On Wed, 20 Apr 2005, H. Peter Anvin wrote:
> Linus Torvalds wrote:
> > 
> > So I'll see if I can turn the current fsck into a "convert into
> > uncompressed format", and do a nice clean format conversion. 
> > 
> 
> Just let me know what you want to do, and I can trivially change the 
> conversion scripts I've already written to do what you want.

I actually wrote a trivial converter myself, and while I have to say that 
this object database conversion is a bit painful, the nice thing is that I 
tried very hard to make it so that the "git" programs will work with both 
a pre-conversion and a post-conversion database.

The only program where that isn't true is "fsck-cache", since fsck-cache
for obvious reasons is very very unhappy if the sha1 of a file doesn't
match what it should be.
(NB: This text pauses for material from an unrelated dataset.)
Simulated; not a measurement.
{"formula": "TlCaCo2Br8", "space_group": "P-1", "property": "magnetic ground state among collinear orders", "method": {"name": "r²SCAN+U+rVV10 (U = 2.3 eV on Co)", "program": "dft", "known_error": "On oxides and halides with a U in our tests, it told rightly whether a magnet has a net moment or is an antiferromagnet in 158 of 184, missed measured ordered moments by 0.3 μB on average, and gave an order to 10 of 11 that really have none. Its competing phases and elements may have used any of our builds. Put on one zero, their energies agreed within 0.13 meV per atom in nine of ten, but about one magnetic run in fifty ended in another state."}, "notes": ["The moments are spins alone, and a site's is that within a sphere whose radius is about 0.4 of its atom's shortest bond.", "A label such as Br3 counts that element's sites, in the structure's order.", "The values with spin–orbit coupling rest on a further run, with no atom moved and the spins started along c. All the others leave it out.", "In our tests on five chlorides and bromides, the gap in r²SCAN with a U was up to 1.5 eV too narrow.", "With a U, an order of the d orbitals can distort a crystal far more than it really does."], "caution": "Some of these results are doubtful; see the notes after them.", "structure": {"cell": {"a": 6.709, "b": 6.714, "c": 9.912, "alpha": 92.86, "beta": 105.24, "gamma": 119}, "sites": [["Tl", "1a", 0, 0, 0], ["Ca", "1g", 0, 0.5, 0.5], ["Co", "2i", 0.4836, 0.2351, 0.7519], ["Br", "2i", 0.1041, 0.2148, 0.6862], ["Br", "2i", 0.2103, 0.4223, 0.2966], ["Br", "2i", 0.3964, 0.7341, 0.9933], ["Br", "2i", 0.4634, 0.8876, 0.6604]], "relaxed_in": "r²SCAN+U+rVV10 (U = 2.3 eV on Co)", "starting_structure": "a calculated one from the Alexandria database"}, "values": {"magnetic_order": "antiferromagnetic", "kind_of_order_is_decided_in_this_method": false, "net_moment_μB_per_formula_unit": 0.0, "site_moments_μB": {"Co": [2.62, -2.62], "Br3": [0.29, -0.29], "Br2": [0.05, -0.05], "Br1": [0.08, -0.08], "Br4": [0.05, -0.05]}, "with_spin_orbit": {"sizes_of_spin_moments_μB": {"Co": 2.62, "Br": {"from": 0.04, "to": 0.28}}}, "without_it_on_the_same_k_points": {"sizes_of_spin_moments_μB": {"Co": 2.62, "Br": {"from": 0.05, "to": 0.29}}}, "list_of_orders": [{"order": "the ground state's order (spins opposed in none of the Co–Co pairs at 5.82 Å, all at 5.88 Å and none at 6.21 Å)", "energy_meV_per_magnetic_atom": -0.8}, {"order": "spins opposed in none of the Co–Co pairs at 5.82 Å, none at 5.88 Å and all at 6.21 Å", "energy_meV_per_magnetic_atom": -0.8}, {"order": "spins opposed in none of the Co–Co pairs at 5.82 Å, all at 5.88 Å and all at 6.21 Å", "energy_meV_per_magnetic_atom": -0.6}, {"order": "parallel spins", "energy_meV_per_magnetic_atom": 0}, {"order": "spins opposed in all of the Co–Co pairs at 5.82 Å, none at 5.88 Å and all at 6.21 Å", "energy_meV_per_magnetic_atom": 2.4}]}, "ground_state": {"method": "r²SCAN+U+rVV10", "program": "dft", "energy_above_hull_meV_per_atom": 117}, "notes_on_the_results": {"notes": ["By their coarse meshes of k-points, the list's energies can be several meV off.", "The crystal's relaxation began in space group R-3 with 12 atoms in the primitive cell, and didn't keep that symmetry.", "The magnetic order is undecided, since the lowest states are too close to rank with confidence. One of them has a net moment of 7.0 μB per formula unit, and the values are for another. Spins are parallel out to 5.82 Å, and opposed in all of the Co–Co pairs at 5.88 Å and in none at 5.99 Å. The spins form (1 0 −1) layers 2.6 to 3.0 Å apart, two up and two down.", "This is the lowest state found from 23 collinear starts. The list's distances and energies, per Co, are from rougher runs with fewer k-points, on the structure relaxed from parallel spins. With the full k-points, and relaxed only where that promised a gain, this state lies 0.8 meV per Co below parallel spins. Relaxing this order promised next to no gain, so its structure is the one to which the parallel start relaxed. The list leaves out further states, from +2.6 up.", "The electrons with a U may settle in several states, and this is the lowest that a search found in this cell. The orbitals with a U have less symmetry than the starting structure, and the atoms were free to follow."]}}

But even there, a post-conversion fsck will eat
old objects, it will just warn about a sha1 mismatch (and eventually it
will refuse to touch them).

Anyway, what this means is that you should be actually able to get my
already-converted git database even using an older version of git: fsck
will complain mightily, so don't run it.

What I've done is to just switch the SHA1 calculation and the compression
around, but I've left all other data structures in their original format,
including the low-level object details like the fact that all objects are
tagged with their type and length.

As a result, the _only_ thing that breaks is that a new object will not
have a SHA1 that matches the expectations of an old git, but since
_checking_ the SHA1 is only done by fsck, not normal operations, all
normal ops should work fine.

So to convert your old git setup to a new git setup, do the following:

 - save your old setup. Just in case. I've converted my whole kernel tree 
   this way, so it's actually tested and I felt comfortable enough with it 
   to blow the old one away, but never take risks.

 - do _not_ update to my new version first. Instead, while you still have 
   an fsck that is happy with your old archive, make sure to fsck 
   everything you have with

	fsck-cache --unreachable $(cat .git/HEAD)

   and it shouldn't complain about anything. Use "git-prune-script" to 
   remove dangling objects if you want.

   (If you read this after you already updated, no worries - everything 
   should still work. It's just a good idea to verify your old repo first)

 - update to my new git tools. checkout, build, install

 - convert your git object database with

	convert-cache $(cat .git/HEAD)

   which will give you a new head object. Just for fun, you can 
   double-check that "re-converting" that head object should always result
   in the same head object. If it doesn't, something is wrong.

 - take the new head object, and make it your new head:

	echo xxxxxx > .git/HEAD

 - run the new "fsck-cache". It should complain about "sha1 mismatch" for 
   all your old objects, and they should all be unreachable (and you 
   should have two root objects: your old root and your new root)

 - run "git-prune-script" to remove all the unreachable objects (which are 
   all old).

 - run "fsck-cache --unreachable $(cat .git/HEAD)" with the new fsck
   again, just to check that it is now quiet.

 - blow your old index file away by re-reading your HEAD tree:

	cat-file commit $(cat .git/HEAD)
	read-tree .....

 - "update-cache --refresh"

Doing this on the git repository is nearly instantaneous. Doing it on the
kernel takes maybe a minute or so, depending on how fast your machine is.

Sorry about this, but it's a hell of a lot simpler to do it now than it
will be after we have lots of users, and I've really tried to make the
conversion be as simple and painless as possible.

And while it doesn't matter right now (since git still does exactly the
same - I did the minimal changes necessary to get the new hashes, and
that's it), this _will_ allow us to notice existing objects before we
compress them, and we can now play with different compression levels
without it being horribly painful.

				Linus